Thursday night’s preseason game between the San Francisco 49ers and the San Diego Chargers will be interesting to watch, but not really for the football. Many will tune in at 10 p.m. ET to see what happens when the national anthem plays at the game billed as the 28th Annual Salute to the Military.
Will 49ers quarterback Colin Kaepernick continue his protest of the US flag by sitting during the anthem? That anthem, by the way, will be performed by Petty Officer 1st Class Steven Powell from the US Navy. And how will the crowd react to whatever Kaepernick decides to do?
The quarterback has said he’ll again refuse to stand, just as he’s done for the first three preseason games, saying he will not “show pride in a flag for a country that oppresses black people and people of color.”
History of Standing for National Anthem
The practice dates at least back to the Civil War era, when the “Star-Spangled Banner” — written a half-century earlier — first became part of athletic events.
The first documented example was in May 1862, when Brooklyn inaugurated its first professional baseball field. The “Star-Spangled Banner” was played during a pregame ceremony, and again “at intervals throughout the contest,” the Brooklyn Daily Eagle reported.

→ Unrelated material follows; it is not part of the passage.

{"formula": "orthorhombic Cd4HgS4Te", "sg": "Imm2, orthorhombic", "xc": "Stillinger-Weber (force field)", "volume [Å³ per atom]": 26.5}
{"compound": "Li2NiHfS4", "space_group": "P2/m", "method": "PET-OMat-S (machine-learned potential)", "E_form [eV per atom]": -1.14}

In the decades that followed, the song resurfaced at baseball and college football games, usually during times of war and social upheaval, according to Marc Ferris, author of “Star-Spangled Banner: The Unlikely Story of America’s National Anthem.” The trend continued after Congress made the song the national anthem in 1931, and through World War II, when patriotic fervor, along with the development of modern public address systems, made the song part of the everyday routine.